The mythological story of the contest between the goddess Athena (Minerva to the Romans) and the mortal woman Arachne was perhaps told best by the Roman poet Ovid in his Metamorphoses (Book VI). According to Ovid, Arachne lived in the country of Lydia (which had a legendary reputation for producing some of the most splendid textiles in the ancient world), where she matured into one of the finest weavers ever known. Arachne was in fact so adept at weaving that she became arrogant, and claimed that her ability rivaled that of the goddess Athena. Athena, as the patron deity of weavers and quite an accomplished weaver herself, immediately took notice of Arachne, and travelled to Lydia in order to confront the boastful woman. There the goddess assumed the guise of an old peasant, and gently warned Arachne not to compare her talents to those of an immortal; Arachne merely dismissed this reproach, and so Athena was compelled to accept the mortal woman's challenge.
They would each compete by creating a tapestry. Athena wove her tapestry with images that foretold the fate of humans who compared themselves with deities, while Arachne's weaving told of the loves of the gods. Such was Arachne's skill that her work equalled that of the goddess, and Athena, overwhelmed by anger, struck the hapless woman repeatedly. Terrified, Arachne hung herself, but Athena transformed the woman into a spider who quickly scurried off. Thus, this tale explains the spider's ability to weave its web.

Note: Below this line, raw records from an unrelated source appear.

VSi₂ has an energy gap of 0 eV. It is a metal.

VRu is a metallic conductor, and has no energy gap.

With an energy gap of 2.0 eV, VOCl is a semiconductor.

For Cs₂NaVCl₆, the energy gap is 2.64 eV.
Reported measurements

In the laboratory, Mg2Sn (Fm-3m, antifluorite) shows a melting point of 795 °C.
According to lab measurements, Li3CrF6 has a melting point of 852 °C.
According to lab measurements, Be (rounded value) has a melting point of 1300 °C.
According to lab measurements, SnBi2S4 (hexagonal, congruent) has a melting point of 645 °C.
In the laboratory, InCl3 shows a melting point of 583 °C.
According to lab measurements, NO2 (solid) has a melting point of -11 °C.
According to lab measurements, Sr (β) has a melting point of 769 °C.
According to lab measurements, MoAl6 (incongruent) has a melting point of 720 °C.
In the laboratory, BiS (in inert atmosphere) shows a melting point of 680 °C.
In the laboratory, BaTiO3 shows a melting point of 1613 °C.
According to lab measurements, Sc (P63/mmc, A3) has a melting point of 1538 °C.
In the laboratory, ScI3 (BiI3 type) shows a melting point of 953 °C.
In the laboratory, CoGa2O4 (spinel, congruent) shows a melting point of 1825 °C.
According to lab measurements, Na8Ca3Si5O17 (incongruent) has a melting point of 1125 °C.
According to lab measurements, N2 (solid, triple point) has a melting point of -210.02 °C.
According to lab measurements, Cu2SiS3 has a melting point of 925 °C.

Band-gap energy
- CaSiN₂ (orthorhombic): 4.16 eV
- magnesium silicon arsenide: 1.83 eV
- Ca₃SiO: 0.87 eV
- SrMg₃SiN₄: 3.9 eV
Bandgap
- Li3AlN2: 4.4 eV
- LiBiO3: 1.63 eV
The band gap is 0 eV for Ce7Ni3 and 0.27 eV for U3Ni3Sb4.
For Tl2Mo6Se6, the band gap is zero.

The valence and conduction bands of barium molybdate are separated by approximately 4.43 eV.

compound & method & refractive index \\
\hline
SiO2 (at 589 nm, low-tridymite, synthetic, greatest principal value) & experiment & 1.474 \\
Mn3Al2(SiO4)3 (at 589 nm, spessartine, natural mineral) & experiment & 1.7991 \\
ZnS (F-43m, at 450 nm, β, 298 K) & experiment & 2.4709 \\
YLiF4 (at 1060 nm, tetragonal, in the basal plane) & experiment & 1.448 \\
CaF2 (at 435 nm, Eu-activated scintillator) & experiment & 1.44 \\
CaF2 (mean index, rounded) & experiment & 1.4 \\
Rb2Mn(SO4)2(H2O)6 (at 718 nm, greatest principal value) & experiment & 1.487 \\
TiO2 (I41/amd, at 589.3 nm, anatase, 293 K) & experiment & 2.55 \\
Na3CaPSiO7 (P2/c, at 589 nm, clinophosinaite, least principal value) & experiment & 1.557 \\
Ca2Mg(B(OH)4)2(CO3)2(H2O)4 (P21/c, at 589 nm, carboborite, greatest principal value) & experiment & 1.569 \\
CuInSe2 (at 1400 nm, chalcopyrite, 300 K) & experiment & 2.7 \\
CaHBO3 (at 589 nm, greatest principal value) & experiment & 1.658 \\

Laboratory data

As measured, LaSi2 is found to have a microindentation hardness of 476 kgf/mm².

Measured properties

## GaAs (F-43m, powder): Relative increase of the lattice constant over pure GaAs, (a_AlAs - a_GaAs)/a_GaAs, with all of the Ga replaced by Al (positive means expansion)
Measured results
value: 14.8 x 10^-4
Task: give the experimental result for Al6Si2O13 (mullite, 298 K).
Answer: standard entropy 61 cal/(mol K)

Task: give the experimental result for ZnF2 (P42/mnm, rutile, 298 K).
Answer: standard entropy 17.6 cal/(mol K)

Task: give the experimental result for NbC0.98 (S(298.15 K) - S(0 K), 298.15 K).
Answer: standard entropy 8.29 cal/(mol K)

Q: What standard entropy has been measured for LuCl3(H2O)6 (heat capacity extrapolated from below about 260 K to 298 K, 298 K)?
A: 90.9 cal/(mol K).

Q: What standard entropy has been measured for VC0.88 (randomization entropy not included, 298.15 K)?
A: 6.61 cal/(mol K).

Q: What standard entropy has been measured for LaSe (298 K)?
A: 19.4 cal/(mol K).

Q: What standard entropy has been measured for VO2 (monoclinic, 298 K)?
A: 12.37 cal/(mol K).

Task: give the experimental result for TiO2 (P42/mnm, rutile, 298 K).
Answer: standard entropy 12 cal/(mol K)

Task: give the experimental result for K4Fe(CN)6(H2O)3 (298 K).
Answer: standard entropy 143 cal/(mol K)

Task: give the experimental result for FePO4(H2O)2 (298 K).
Answer: standard entropy 40.93 cal/(mol K)

Task: give the experimental result for Cd3As2 (tetragonal, 298 K).
Answer: standard entropy 49.5 cal/(mol K)

Task: give the experimental result for PbO (massicot, orthorhombic, 298 K).
Answer: standard entropy 16.1 cal/(mol K)

Task: give the experimental result for Rb (298.15 K).
Answer: standard entropy 18.1 cal/(mol K)

Q: What standard entropy has been measured for B (crystalline, 298.16 K)?
A: 1.4033 cal/(mol K).

Task: give the experimental result for Sr (fcc).
Answer: standard entropy 12.5 cal/(mol K)

Q: What standard entropy has been measured for AgIO3 (298 K)?
A: 35.7 cal/(mol K).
composition, source, extinction coefficient
Al (at 436 nm), lab-measured, 5.3
Bi (red light), lab-measured, 3.94
K (at 633 nm), lab-measured, 1.73
"SiC (at 2000 nm, hexagonal, in the basal plane)", lab-measured, 0.000398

In its composition, the artist looks back to his bodegones, where two different areas and two planes of reality balance each other. The everyday scene in the foreground shows a plainly furnished room where women are at work spinning. Sunlight falling in from above conjures up a complex range of colours. On the left, an elderly woman is at the spinning wheel, while the young woman seated to the right is winding yarn. One of the figures of naked youths by Michelangelo on the ceiling of the Sistine Chapel has been identified as the model for her attitude. Velázquez conveys their industry with brilliant immediacy, seeming to mingle the hum of their mills with the shifts of colour in the light. Three other women are bringing more wool and sorting through the remnants. The scene may reflect the disposition of the Royal Tapestry Factory of St Elizabeth in Madrid.
There is a second room in the background, in an alcove reached by steps. It is flooded with light and contains several elegantly dressed women. The woman on the left wearing an antique helmet and with her arm raised is a figure of Athena. Opposite her - either really in the room, or part of the picture in the tapestry on the back wall? - stands the young Arachne, who has committed the sacrilegious act of comparing her skill in weaving with the goddess's. She has begun their competition with a tapestry showing one of the love affairs of Jupiter, the rape of Europa. Velázquez borrowed the theme of this tapestry from a famous picture by Titian, also extant in a copy by Peter Paul Rubens, to show his artistic veneration for the Venetian master.
Velázquez's use of the curtain in this picture invoked a device that had been employed by a number of other Old Masters as a trompe-l'oeil way of drawing the viewer into the composition, pointing to the artifice of the scene, and also showcasing their own ability to paint something as lifelike as the drapery hanging in front of a picture; this was the case, for example, in The Art of Painting and The Girl with a Pearl Earring by Vermeer. Velázquez's play with the nature of the picture surface was given great scope by his use of similar devices, be it in the stage curtain of The Spinners.